The Power of a God-word…

“Prophets use words to remake the world. The world—heaven and earth, men and women, animals and birds—was made in the first place by God’s Word. Prophets, arriving on the scene and finding that world in ruins, finding a world of moral rubble and spiritual disorder, take up the work of words, again to rebuild what human disobedience and mistrust demolished. These prophets learn their speech from God. Their words are God-grounded, God-energized, God-passionate. As their words enter the language of our communities, men and women find themselves in the presence of God, who enters the mess of human sin to rebuke and renew.

“Left to ourselves, we turn God into an object, something we can deal with, some thing we can use to our benefit, whether that thing is a feeling or an idea or an image. Prophets scorn all such stuff (really, it’s pursuing false comforts, ‘wanting-it-all’ [like Lucifer], AKA idolatry). They train us (instead) to respond to God’s presence and voice (through repentance and regeneration).

“Micah, the final member of that powerful quartet of writing prophets who burst on the world scene in the eighth century B.C. (Isaiah, Hosea, and Amos were the others), like virtually all his fellow prophets—those charged with keeping people alive to God and alert to listening to the voice of God—was a master of metaphor. This means that he used words not simply to define or identify what can be seen, touched, smelled, heard, or tasted, but to plunge us into a world of presence. To experience presence is to enter that far larger world of reality that our sensory experiences point to but cannot describe (nor really discover)—the realities of love and compassion, justice and faithfulness, sin and evil…and God. Mostly God. The realities that are Word-evoked are where most of the world’s (true and lasting) action takes place. There are no “mere words” (there!).” Commentary re. the Book of Micah in the Message Bible, pg. 1269, by Eugene Peterson (words in parenthesis added by me).

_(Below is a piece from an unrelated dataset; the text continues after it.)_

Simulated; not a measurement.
{"series": "Decomposition of M(acac)3 in the gas", "what_changes": "the metal M", "about": "These values are gathered from the members' own records, and the series may have further members that aren't given here. A pair of members is compared in the methods that have both. The methods disagree on it if two put it in opposite orders, each by more than any stated margin, and it's otherwise too close to tell if one is within that margin. Signs are counted likewise. A percentage is null where the mean size is within the margin. Agreement between methods doesn't show that they're right.", "quantities": [{"quantity": "log10 of the forward rate per second of the first step of decomposition, or of a ceiling on it, at 300 °C", "methods_and_checks": ["Single points in Gaussian bases in the DFT code, on PBE0-D3(BJ) structures, for the single steps that a search with the learned potential OrbMol-v2 found likeliest. Saddles have transition-state theory's rates, and bonds that break without one a ceiling, from rejoining at every collision. The rates are for 10 Pa of the vapour in 100 Pa of N2, and are forward ones alone, so less is lost where the products rejoin. Surfaces, chains and routes of several steps aren't counted, and can be far faster. Against 5 measured rates of silanes' and aluminium alkyls' eliminations at high pressure, the rates were off by a mean factor of 18.1 in ωB97M-V, 19.8 in PBE0-D3(BJ) and 86.0 in r²SCAN-D4. As free-energy barriers, in ωB97M-V, 8 differences between them of over 0.2 eV (0.68 on average) were 29% off, and 100% had the right sign. So ωB97M-V missed our pass mark (tenfold, with differences under 50% off and 85% right in sign). No transition metal's rate was checked, nor the slowing at low pressure."], "members": [{"member": "Sc(acac)3", "note": "In ωB97M-V at 300 °C the fastest is Sc(acac)3 → Sc(CH3C(O)CHC(CH2)O)(acac) + Hacac, which has only a ceiling. It's for single molecules, with no oligomer counted.", "ωB97M-V": -7.0, "PBE0-D3(BJ)": -5.3, "r²SCAN-D4": -5.9, "ωB97M(2)": -7.3}, {"member": "Co(acac)3", "note": "In ωB97M-V at 300 °C the fastest is Co(acac)3 → Co(acac)2 + acac, which has only a ceiling. It's for single molecules, with no oligomer counted. Its own record has doubts.", "ωB97M-V": 6.5, "PBE0-D3(BJ)": 6.8, "r²SCAN-D4": 0.7, "ωB97M(2)": 0.1}, {"member": "Mo(acac)3", "note": "In ωB97M-V at 300 °C the fastest is Mo(acac)3 → Mo(acac)2(CH3) + CH3C(O)CHCO, which has only a ceiling. It's for single molecules, with no oligomer counted.", "ωB97M-V": -10.6, "PBE0-D3(BJ)": -9.9, "r²SCAN-D4": -7.9, "ωB97M(2)": -10.4}, {"member": "Ru(acac)3", "note": "In ωB97M-V at 300 °C the fastest is Ru(acac)3 → Ru(CH3C(O)CHCO)(acac)2 + CH3, which has only a ceiling. It's for single molecules, with no oligomer counted.", "ωB97M-V": -6.0, "PBE0-D3(BJ)": -5.6, "r²SCAN-D4": -3.1, "ωB97M(2)": -4.5}, {"member": "Rh(acac)3", "note": "In ωB97M-V at 300 °C the fastest is Rh(acac)3 → Rh(acac)2 + acac, which has only a ceiling. It's for single molecules, with no oligomer counted.", "ωB97M-V": -3.0, "PBE0-D3(BJ)": -2.9, "r²SCAN-D4": -5.8, "ωB97M(2)": -5.9}, {"member": "Ir(acac)3", "note": "In ωB97M-V at 300 °C the fastest is Ir(acac)3 → Ir(acac)2 + acac, which has only a ceiling. It's for single molecules, with no oligomer counted.", "ωB97M-V": -6.2, "PBE0-D3(BJ)": -5.6, "r²SCAN-D4": -6.4, "ωB97M(2)": -7.9}], "agreement": {"margin": 0.5, "all methods": {"on_each_member's_sign": {"agree": 5, "disagree": 0, "too_close_to_tell": 1}, "on_each_pair's_order": {"agree": 10, "disagree": 2, "too_close_to_tell": 3}}, "PBE0-D3(BJ) against ωB97M-V": {"on_each_member's_sign": {"agree": 6, "disagree": 0}, "on_each_pair's_order": {"agree": 12, "disagree": 0, "too_close_to_tell": 3}, "mean_difference": 0.633, "mean_absolute_difference_as_percent_of_the_mean_size": 9.7, "mean_absolute_difference_in_changes_between_members_as_percent_of_their_mean_size": 9.6}, "r²SCAN-D4 against ωB97M-V": {"on_each_member's_sign": {"agree": 6, "disagree": 0}, "on_each_pair's_order": {"agree": 11, "disagree": 1, "too_close_to_tell": 3}, "mean_difference": -0.35, "mean_absolute_difference_as_percent_of_the_mean_size": 39.4, "mean_absolute_difference_in_changes_between_members_as_percent_of_their_mean_size": 62.7}, "ωB97M(2) against ωB97M-V": {"on_each_member's_sign": {"agree": 5, "disagree": 0, "too_close_to_tell": 1}, "on_each_pair's_order": {"agree": 12, "disagree": 2, "too_close_to_tell": 1}, "mean_difference": -1.6, "mean_absolute_difference_as_percent_of_the_mean_size": 33.1, "mean_absolute_difference_in_changes_between_members_as_percent_of_their_mean_size": 51.4}}}]}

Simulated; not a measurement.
{"formula": "K2PbSeS", "space_group": "P2_1/m", "property": "relaxed structure and formation energy", "method": {"name": "r²SCAN+rVV10", "program": "dft"}, "notes": ["A learned potential took the relaxation's first steps, and DFT finished it. No distortion of lower symmetry was looked for, except any that an order of spins or orbitals brings, so the crystal may be unstable against one.", "The values with spin–orbit coupling rest on a further run, with no atom moved. All the others leave it out. In our tests on four compounds of Pb, formation energies lay 0.12 eV per atom below measured enthalpies on average without the coupling, and 0.03 below with it.", "The hull is built from a list of measured and predicted phases of these elements, in the same method. Most of those were relaxed by a learned potential and then loosely by DFT, which in a few left the potential's cell as it was.", "Without spin–orbit coupling, which lowers free atoms of Tl, Pb, Bi and Po, the cohesive energy is too high.", "A label such as K1 counts that element's sites, in the structure's order.", "The formation energy is relative to bcc K, fcc Pb, trigonal Se and orthorhombic S₈.", "Our list of phases has no other structure of this formula, so none was compared.", "With spin–orbit coupling a gap in r²SCAN+rVV10 is usually too narrow, so it needn't be nearer the real one than the gap without."], "caution": "Some of these results are doubtful; see the notes after them.", "structure": {"cell": {"a": 8.98, "b": 4.32, "c": 9.358, "beta": 102.68}, "sites": [["K", "2e", 0.1364, 0.25, 0.3932], ["K", "2e", 0.2935, 0.25, 0.9024], ["Pb", "2e", 0.5079, 0.25, 0.3603], ["Se", "2e", 0.6398, 0.25, 0.821], ["S", "2e", 0.7885, 0.25, 0.3453]], "relaxed_in": "r²SCAN+rVV10", "before_relaxation": {"source": "a calculated one from the Alexandria database", "space_group": "P2_1/m", "cell": {"a": 9.176, "b": 4.396, "c": 9.576, "beta": 103.7}, "sites": [["K", "2e", 0.1364, 0.25, 0.4017], ["K", "2e", 0.296, 0.25, 0.9006], ["Pb", "2e", 0.5099, 0.25, 0.3579], ["Se", "2e", 0.6377, 0.25, 0.8203], ["S", "2e", 0.7887, 0.25, 0.3437]]}}, "values": {"formation_energy_eV_per_atom": -1.044, "energy_above_hull_meV_per_atom": 37, "cohesive_energy_eV_per_atom": 3.19, "band_gap_eV": 1.45, "gap_is_direct": false, "least_direct_gap_eV": 1.66, "density_g_per_cm3": 3.72, "volume_Å3_per_atom": 35.41, "magnetic_order": "none", "formation_energy_with_spin_orbit_eV_per_atom": -1.019, "band_gap_with_spin_orbit_eV": 1.3, "least_direct_gap_with_spin_orbit_eV": 1.5, "dimensions_of_bonding": 3, "is_polar": false, "nearest_neighbours_Å": {"Pb–S": 2.55, "Pb–Se": 2.88, "K–S": 3.06}, "neighbours": {"K1": "3 S (1 at 3.06 and 2 at 3.22 Å), 1 Pb at 3.42 Å and 2 Se at 3.81 Å", "K2": "2 S at 3.14 Å and 3 Se (2 at 3.32 and 1 at 3.36 Å) [KS₂Se₃ square pyramid]", "Pb": "1 S at 2.55 Å and 2 Se at 2.88 Å [PbSSe₂ trigonal pyramid]", "Se": "2 Pb at 2.88 Å (97° apart) and 5 K (2 at 3.32, 1 at 3.36 and 2 at 3.81 Å)", "S": "1 Pb at 2.55 Å and 5 K (1 at 3.06, 2 at 3.14 and 2 at 3.22 Å)"}, "shortest_distances_of_other_pairs_Å": {"Pb–Pb": 3.42}, "lowest_mixture_of_other_formulas": [{"formula": "K2Pb2S3", "space_group": "Fdd2", "share_of_atoms": 0.467, "formation_energy_eV_per_atom": -0.993, "structure_is_from": "our own calculations"}, {"formula": "K2Se", "space_group": "Fm-3m", "share_of_atoms": 0.3, "formation_energy_eV_per_atom": -1.292, "structure_is_from": "the Materials Project"}, {"formula": "K2Pb2Se3", "space_group": "Fdd2", "share_of_atoms": 0.233, "formation_energy_eV_per_atom": -0.986, "structure_is_from": "our own calculations"}], "energy_above_that_mixture_meV_per_atom": 37}, "notes_on_the_results": {"notes": ["Through its 2 Se and 1 S, Pb shares corners with 2 Pb (Pb–Se–Pb 97°). That count leaves out K.", "No moments survive from a start with parallel spins.", "The band gap is indirect, from a point near k = (0.48, 0.12, 0.03) to a point near k = (0.2, 0, −0.31). The least direct gap lies at Γ. Here k is in the reciprocal axes of the conventional cell.", "Spin–orbit coupling narrows the gap in r²SCAN+rVV10 little, if at all. In our tests on such compounds of Pb, Bi or Po, that gap was typically 20 to 30% narrower than HSE06's, which may itself be too wide."], "on_the_method": {"known_error": "On compounds with a large volume per atom in our tests, it missed measured formation enthalpies by 0.06 eV per atom and volumes by 1.7% on average. Its competing phases and elements may have used any of our builds. Put on one zero, their energies agreed within 0.13 meV per atom in nine of ten, but about one magnetic run in fifty ended in another state."}}, "run_times": {"relaxation_and_ground_state": ["The learned potential PET-MAD, first guess at the structure, which DFT may not use (10 atoms): 16 s on 4 vCPUs (AMD EPYC).", "r²SCAN+rVV10 single point, 2 runs (10 atoms, 24 k-points): 5 s and 34 s (spin-polarised) on 4 vCPUs.", "r²SCAN+rVV10 relaxation, 2 runs (10 atoms): 10 s (120 k-points, 2 steps) and 14 s (24 k-points, 8 steps) on 16 vCPUs (Intel Xeon).", "r²SCAN+rVV10 single point with band energies, 2 runs (10 atoms, 24 k-points): 6 s (bands at 86 k-points) and 9 s (bands at 41 k-points) on 16 vCPUs.", "r²SCAN+rVV10 single point with band energies (10 atoms, 24 k-points, bands at 26 k-points): 26 s on 4 vCPUs (Intel Xeon).", "r²SCAN+rVV10+SOC single point with band energies, 2 runs (10 atoms, 24 k-points): 10 s (bands at 13 k-points) and 19 s (with a search for the band edges over many further k-points) on 16 vCPUs (Intel Xeon).", "Together these used 24 vCPU-minutes."]}}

Beautiful Battle or Destructive Denial

“If you deny the battle raging against your heart, well, then, the thief just gets to steal and kill and destroy (it, for he flourishes in an atmosphere of ignorance and denial).” John Eldredge, Waking the Dead, p. 159-160 (italics and words in parenthesis added by me).

Bite Off Only What You Should Chew!

“We should feel grateful that God included Jonah in the canon of Scripture. If ever God provided a picture of our human nature—our inclination to run from duty in favor of serving self—He did it through Jonah. He furnishes the perfect portrait of a reluctant leader in a needy time. Yet, he is not alone! God has called many reluctant leaders. Consider Moses, who in Egypt, thought he could do more than he really could. But God called him only after 40 years of preparation, when he thought he could do less than he really could…” John Maxwell commentary, in his NKJV Leadership Bible, pg. 1081.   

What GOD Wants…

“I can’t stand your religious meetings. I’m fed up with your conferences and conventions. I want nothing to do with your religion projects, your pretentious slogans and goals. I’m sick of your fund-raising schemes, your public relations and image-making. I’ve had all I can take of your noisy ego-music. When was the last time you sang to Me? Do you know what I want? I want justice–oceans of it. I want fairness–rivers of it. That’s what I want. That’s all I want.” God, in Amos 5:21-24 (MSG).